→ **QUOTED PASSAGE**
________________________

Tutorial
This tutorial will guide you through all the steps needed to (i) add new data sources to WARCProcessor, (ii) understand all kind of datasources and their parameters, (iii) configure the properties of output corpora and finally, (iv) build your corpora.
Contents
1 Creating WARCProcessor Datasources
In order to carry out empirical experiments to solve web-spam problem, researchers should compile different collections of spam and ham web sites. WARCProcessor compiles information sources (datasources) to build required datasets for research. A datasource is a mechanism that provide classified websites to be included into an output dataset.
WARCProcessor currently supports 5 kinds of datasources including: (i) CSVDS, (ii) ArffDS, (iii) FileDS, (iv) WarcDS and (v) CorpusDS.
Every datasources can be easily created using the "New" option from "Datasource" menu.
Press the "New" button on the toolbar.
Automatically WARCProcessor shows in its right side the assistant to
guide throw the process of creating a new Data Source.
In the assistant pannel, you should click the button "New Datasource"
The first step of the assistant prompts for the following Data Source information: (i) Name (useful to identificate the datasource), (2) path to Data Source files (where input files are located) and, finally (iii) Data Source type (please see subsections).
After filling the information, user should use the button "Continue" to advance to next window.
The second parameter allows user to discard from Data Sources information sites that are not write in a specified set of languages.
If a language source filtering is not required for experimentation
purposes you can keep de default value for the property "All languages".
However, if you want to filter languages, you can select "No" for this
property and select required languages using lists shown below.
When language configuration issues get defined "Continue" button will
present the specific datasource configuration section.
The specific configuration section compiles detailed properties of the
dataset. You should note that "Parameters" section is specific for each
kind of dataset (please see subsections to discover how to configure
each kind of dataset).
The check "Spam" should be enabled if all instances (sites) included in
the Data Source belongs to the same class (spam|ham). If yes, user
must select if message is spam or not. This feature should be used
only when the Data Set does not include information about the class of
each website and all websites belongs to the same class.

________________________

→ **ACTIONS TO TAKE**
a - According to the WARCProcessor tutorial, which button advances the user to the next window once the information has been filled in?
b - List every kind of datasource that the WARCProcessor tutorial says is currently supported.

________________________

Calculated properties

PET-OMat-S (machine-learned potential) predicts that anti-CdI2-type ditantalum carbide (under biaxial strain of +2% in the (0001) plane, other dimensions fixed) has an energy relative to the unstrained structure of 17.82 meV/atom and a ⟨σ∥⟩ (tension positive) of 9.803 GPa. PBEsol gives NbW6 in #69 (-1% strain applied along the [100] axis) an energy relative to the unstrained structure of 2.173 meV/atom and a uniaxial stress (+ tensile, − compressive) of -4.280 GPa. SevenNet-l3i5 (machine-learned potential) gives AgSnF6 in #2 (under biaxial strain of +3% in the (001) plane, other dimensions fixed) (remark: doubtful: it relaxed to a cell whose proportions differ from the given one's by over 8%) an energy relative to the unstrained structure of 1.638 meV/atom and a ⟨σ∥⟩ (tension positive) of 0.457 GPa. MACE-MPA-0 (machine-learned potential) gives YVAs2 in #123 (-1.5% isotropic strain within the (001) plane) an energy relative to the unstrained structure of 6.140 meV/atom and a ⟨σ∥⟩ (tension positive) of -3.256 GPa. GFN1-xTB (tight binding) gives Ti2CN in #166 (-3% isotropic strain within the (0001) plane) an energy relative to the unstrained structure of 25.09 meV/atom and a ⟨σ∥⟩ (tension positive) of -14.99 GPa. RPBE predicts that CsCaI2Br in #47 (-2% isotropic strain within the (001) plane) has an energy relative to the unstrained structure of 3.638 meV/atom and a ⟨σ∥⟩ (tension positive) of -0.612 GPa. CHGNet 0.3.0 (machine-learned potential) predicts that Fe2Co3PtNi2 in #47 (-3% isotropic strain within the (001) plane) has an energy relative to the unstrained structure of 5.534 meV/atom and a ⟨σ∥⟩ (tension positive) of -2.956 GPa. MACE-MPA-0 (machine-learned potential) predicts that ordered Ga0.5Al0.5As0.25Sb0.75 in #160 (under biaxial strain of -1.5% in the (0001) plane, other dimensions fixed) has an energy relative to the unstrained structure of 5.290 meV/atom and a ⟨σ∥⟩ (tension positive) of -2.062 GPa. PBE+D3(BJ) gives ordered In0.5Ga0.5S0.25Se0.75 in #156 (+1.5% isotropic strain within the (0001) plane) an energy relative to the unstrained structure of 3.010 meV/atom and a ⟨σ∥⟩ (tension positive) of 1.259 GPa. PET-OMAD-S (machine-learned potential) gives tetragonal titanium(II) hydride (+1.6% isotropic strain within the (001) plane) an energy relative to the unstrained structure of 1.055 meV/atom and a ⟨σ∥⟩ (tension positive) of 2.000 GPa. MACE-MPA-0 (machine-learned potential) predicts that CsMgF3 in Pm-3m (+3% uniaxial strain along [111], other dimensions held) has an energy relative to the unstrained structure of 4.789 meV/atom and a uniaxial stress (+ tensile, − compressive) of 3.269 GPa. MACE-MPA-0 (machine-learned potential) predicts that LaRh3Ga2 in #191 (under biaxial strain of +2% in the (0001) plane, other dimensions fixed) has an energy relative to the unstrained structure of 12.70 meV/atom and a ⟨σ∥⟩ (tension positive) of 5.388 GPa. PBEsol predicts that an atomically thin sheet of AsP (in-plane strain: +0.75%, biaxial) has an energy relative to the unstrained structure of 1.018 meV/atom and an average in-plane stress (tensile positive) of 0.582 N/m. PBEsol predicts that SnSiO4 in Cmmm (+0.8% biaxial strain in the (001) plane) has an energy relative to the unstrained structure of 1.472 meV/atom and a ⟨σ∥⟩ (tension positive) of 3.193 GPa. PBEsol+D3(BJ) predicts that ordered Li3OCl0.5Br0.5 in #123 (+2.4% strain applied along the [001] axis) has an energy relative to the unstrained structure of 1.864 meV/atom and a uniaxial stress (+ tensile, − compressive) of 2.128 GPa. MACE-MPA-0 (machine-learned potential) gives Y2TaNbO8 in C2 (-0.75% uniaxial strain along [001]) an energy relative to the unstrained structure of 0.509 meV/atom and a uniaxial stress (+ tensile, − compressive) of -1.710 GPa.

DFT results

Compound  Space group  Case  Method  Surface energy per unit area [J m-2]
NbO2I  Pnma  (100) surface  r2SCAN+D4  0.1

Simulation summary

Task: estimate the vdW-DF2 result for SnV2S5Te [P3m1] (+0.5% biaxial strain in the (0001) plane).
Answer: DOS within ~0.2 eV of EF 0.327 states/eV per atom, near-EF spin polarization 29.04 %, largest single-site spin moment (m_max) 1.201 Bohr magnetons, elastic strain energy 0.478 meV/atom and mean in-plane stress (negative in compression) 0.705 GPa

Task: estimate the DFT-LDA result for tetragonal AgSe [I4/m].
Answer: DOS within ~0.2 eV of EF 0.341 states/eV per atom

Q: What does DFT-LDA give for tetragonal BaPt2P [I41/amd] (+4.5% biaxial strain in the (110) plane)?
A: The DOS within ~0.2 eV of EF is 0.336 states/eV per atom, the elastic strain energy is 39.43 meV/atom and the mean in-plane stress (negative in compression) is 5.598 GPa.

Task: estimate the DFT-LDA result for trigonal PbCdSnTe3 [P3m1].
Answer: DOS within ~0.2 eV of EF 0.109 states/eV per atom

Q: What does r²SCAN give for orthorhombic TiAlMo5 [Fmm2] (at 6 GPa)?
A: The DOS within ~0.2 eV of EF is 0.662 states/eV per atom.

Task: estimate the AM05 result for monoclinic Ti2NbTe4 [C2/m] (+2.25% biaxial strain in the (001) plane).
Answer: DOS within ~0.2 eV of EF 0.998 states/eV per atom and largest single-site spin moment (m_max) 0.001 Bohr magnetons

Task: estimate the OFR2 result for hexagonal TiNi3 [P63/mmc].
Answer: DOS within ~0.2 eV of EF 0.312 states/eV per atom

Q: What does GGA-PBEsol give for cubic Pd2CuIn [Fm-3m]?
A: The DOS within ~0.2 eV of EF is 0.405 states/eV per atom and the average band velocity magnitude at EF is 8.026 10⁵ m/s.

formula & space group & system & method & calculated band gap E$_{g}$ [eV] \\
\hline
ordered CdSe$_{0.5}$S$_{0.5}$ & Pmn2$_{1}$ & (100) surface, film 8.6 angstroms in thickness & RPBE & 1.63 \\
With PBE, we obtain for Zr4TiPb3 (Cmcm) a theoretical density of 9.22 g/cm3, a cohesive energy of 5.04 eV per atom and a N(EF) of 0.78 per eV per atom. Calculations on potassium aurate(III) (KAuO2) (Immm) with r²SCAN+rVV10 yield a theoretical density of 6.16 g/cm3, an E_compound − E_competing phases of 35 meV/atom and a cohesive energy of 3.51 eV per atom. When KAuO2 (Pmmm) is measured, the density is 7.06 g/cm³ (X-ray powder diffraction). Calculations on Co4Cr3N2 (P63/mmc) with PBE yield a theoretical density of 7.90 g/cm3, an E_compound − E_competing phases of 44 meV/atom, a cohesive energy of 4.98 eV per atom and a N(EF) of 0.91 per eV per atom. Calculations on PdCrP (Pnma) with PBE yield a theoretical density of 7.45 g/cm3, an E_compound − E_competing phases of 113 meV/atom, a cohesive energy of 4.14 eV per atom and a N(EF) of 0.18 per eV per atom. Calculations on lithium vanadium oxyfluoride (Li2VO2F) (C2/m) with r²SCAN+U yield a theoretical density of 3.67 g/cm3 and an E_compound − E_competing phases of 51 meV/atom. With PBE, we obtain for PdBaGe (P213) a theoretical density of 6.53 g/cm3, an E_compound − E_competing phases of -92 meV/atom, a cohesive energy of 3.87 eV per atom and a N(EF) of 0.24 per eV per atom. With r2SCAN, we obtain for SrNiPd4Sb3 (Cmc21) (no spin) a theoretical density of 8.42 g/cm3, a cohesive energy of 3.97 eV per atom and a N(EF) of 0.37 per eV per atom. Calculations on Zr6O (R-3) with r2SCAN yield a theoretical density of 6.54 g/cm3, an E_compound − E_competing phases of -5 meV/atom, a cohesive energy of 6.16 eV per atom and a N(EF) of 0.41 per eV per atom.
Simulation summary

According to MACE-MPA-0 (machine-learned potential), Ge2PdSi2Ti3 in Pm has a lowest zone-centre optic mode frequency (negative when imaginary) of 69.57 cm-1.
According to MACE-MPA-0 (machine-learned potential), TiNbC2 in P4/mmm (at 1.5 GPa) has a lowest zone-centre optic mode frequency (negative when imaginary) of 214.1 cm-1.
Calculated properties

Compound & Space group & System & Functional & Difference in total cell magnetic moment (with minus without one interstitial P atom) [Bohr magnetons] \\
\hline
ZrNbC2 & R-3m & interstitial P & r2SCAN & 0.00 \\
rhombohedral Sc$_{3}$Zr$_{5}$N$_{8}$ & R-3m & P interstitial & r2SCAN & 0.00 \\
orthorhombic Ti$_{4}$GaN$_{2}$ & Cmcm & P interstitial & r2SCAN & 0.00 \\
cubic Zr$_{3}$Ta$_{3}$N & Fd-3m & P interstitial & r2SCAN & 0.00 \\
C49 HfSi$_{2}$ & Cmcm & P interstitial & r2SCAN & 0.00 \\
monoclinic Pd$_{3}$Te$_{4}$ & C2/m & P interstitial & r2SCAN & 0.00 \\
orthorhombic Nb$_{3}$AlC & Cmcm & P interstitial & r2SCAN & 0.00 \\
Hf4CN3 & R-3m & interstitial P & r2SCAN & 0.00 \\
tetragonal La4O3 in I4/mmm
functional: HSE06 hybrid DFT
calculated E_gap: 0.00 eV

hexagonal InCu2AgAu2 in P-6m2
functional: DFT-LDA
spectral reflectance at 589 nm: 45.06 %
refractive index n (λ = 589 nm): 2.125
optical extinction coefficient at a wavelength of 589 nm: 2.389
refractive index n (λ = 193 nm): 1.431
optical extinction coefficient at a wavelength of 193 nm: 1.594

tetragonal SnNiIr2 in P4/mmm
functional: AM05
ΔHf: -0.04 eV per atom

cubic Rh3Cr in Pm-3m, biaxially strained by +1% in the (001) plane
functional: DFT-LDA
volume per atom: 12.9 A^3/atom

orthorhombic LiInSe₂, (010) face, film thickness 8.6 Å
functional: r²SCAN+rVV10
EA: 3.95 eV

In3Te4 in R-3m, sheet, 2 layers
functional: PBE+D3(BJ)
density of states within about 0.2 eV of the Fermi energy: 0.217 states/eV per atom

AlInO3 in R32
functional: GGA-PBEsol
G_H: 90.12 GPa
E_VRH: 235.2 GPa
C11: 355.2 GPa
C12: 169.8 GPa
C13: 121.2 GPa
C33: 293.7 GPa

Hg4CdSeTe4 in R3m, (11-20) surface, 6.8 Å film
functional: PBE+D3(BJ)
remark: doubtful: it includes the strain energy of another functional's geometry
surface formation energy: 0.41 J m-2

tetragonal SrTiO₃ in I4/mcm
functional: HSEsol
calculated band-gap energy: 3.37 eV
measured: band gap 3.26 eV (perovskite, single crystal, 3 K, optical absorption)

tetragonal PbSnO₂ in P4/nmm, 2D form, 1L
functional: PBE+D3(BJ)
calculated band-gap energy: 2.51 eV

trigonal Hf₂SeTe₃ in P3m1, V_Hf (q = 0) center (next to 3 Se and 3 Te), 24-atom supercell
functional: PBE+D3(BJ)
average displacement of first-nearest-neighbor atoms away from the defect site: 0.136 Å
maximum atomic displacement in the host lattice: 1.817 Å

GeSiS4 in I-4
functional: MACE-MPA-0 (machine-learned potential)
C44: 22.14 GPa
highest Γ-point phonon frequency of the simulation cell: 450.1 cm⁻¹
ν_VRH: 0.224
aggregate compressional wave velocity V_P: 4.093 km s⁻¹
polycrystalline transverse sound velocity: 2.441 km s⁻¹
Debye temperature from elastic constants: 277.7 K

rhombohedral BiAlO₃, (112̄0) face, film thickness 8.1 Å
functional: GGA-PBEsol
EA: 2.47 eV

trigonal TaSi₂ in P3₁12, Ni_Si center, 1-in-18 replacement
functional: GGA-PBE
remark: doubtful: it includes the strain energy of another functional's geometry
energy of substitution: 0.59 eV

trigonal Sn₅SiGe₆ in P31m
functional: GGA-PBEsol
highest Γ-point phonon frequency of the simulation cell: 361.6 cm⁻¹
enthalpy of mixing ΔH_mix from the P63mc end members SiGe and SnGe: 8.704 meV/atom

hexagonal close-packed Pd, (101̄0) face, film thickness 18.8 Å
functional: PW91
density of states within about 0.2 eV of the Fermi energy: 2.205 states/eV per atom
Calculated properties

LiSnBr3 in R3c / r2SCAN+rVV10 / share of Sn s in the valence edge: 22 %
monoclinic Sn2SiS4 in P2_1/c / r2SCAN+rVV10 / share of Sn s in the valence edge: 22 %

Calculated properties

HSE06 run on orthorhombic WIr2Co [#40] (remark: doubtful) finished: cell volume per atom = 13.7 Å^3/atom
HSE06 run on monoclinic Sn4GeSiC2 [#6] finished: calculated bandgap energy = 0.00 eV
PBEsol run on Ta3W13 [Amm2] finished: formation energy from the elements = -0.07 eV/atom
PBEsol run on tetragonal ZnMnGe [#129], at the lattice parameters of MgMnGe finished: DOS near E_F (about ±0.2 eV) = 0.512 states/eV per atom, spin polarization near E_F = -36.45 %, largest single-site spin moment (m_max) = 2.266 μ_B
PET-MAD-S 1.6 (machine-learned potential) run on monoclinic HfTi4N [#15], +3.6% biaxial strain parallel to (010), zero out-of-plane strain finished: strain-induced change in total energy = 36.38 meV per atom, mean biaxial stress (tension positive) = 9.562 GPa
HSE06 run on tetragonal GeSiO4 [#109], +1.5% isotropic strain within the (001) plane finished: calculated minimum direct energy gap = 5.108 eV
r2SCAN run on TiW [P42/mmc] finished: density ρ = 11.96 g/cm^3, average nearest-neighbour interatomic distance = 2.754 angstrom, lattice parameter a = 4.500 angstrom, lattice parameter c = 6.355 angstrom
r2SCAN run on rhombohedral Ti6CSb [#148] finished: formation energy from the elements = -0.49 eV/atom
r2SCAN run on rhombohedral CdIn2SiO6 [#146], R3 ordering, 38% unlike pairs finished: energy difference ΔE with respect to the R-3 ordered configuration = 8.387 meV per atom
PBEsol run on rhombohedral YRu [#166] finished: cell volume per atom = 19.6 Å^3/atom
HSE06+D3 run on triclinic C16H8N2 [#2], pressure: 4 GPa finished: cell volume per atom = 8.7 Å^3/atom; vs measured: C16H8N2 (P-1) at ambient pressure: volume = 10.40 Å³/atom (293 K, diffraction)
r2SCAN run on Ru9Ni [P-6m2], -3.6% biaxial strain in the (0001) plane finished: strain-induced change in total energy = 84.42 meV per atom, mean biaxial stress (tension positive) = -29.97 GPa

________________________

→ **SOLUTIONS BELOW**
a - The "Continue" button.

b -
- CSVDS
- ArffDS
- FileDS
- WarcDS
- CorpusDS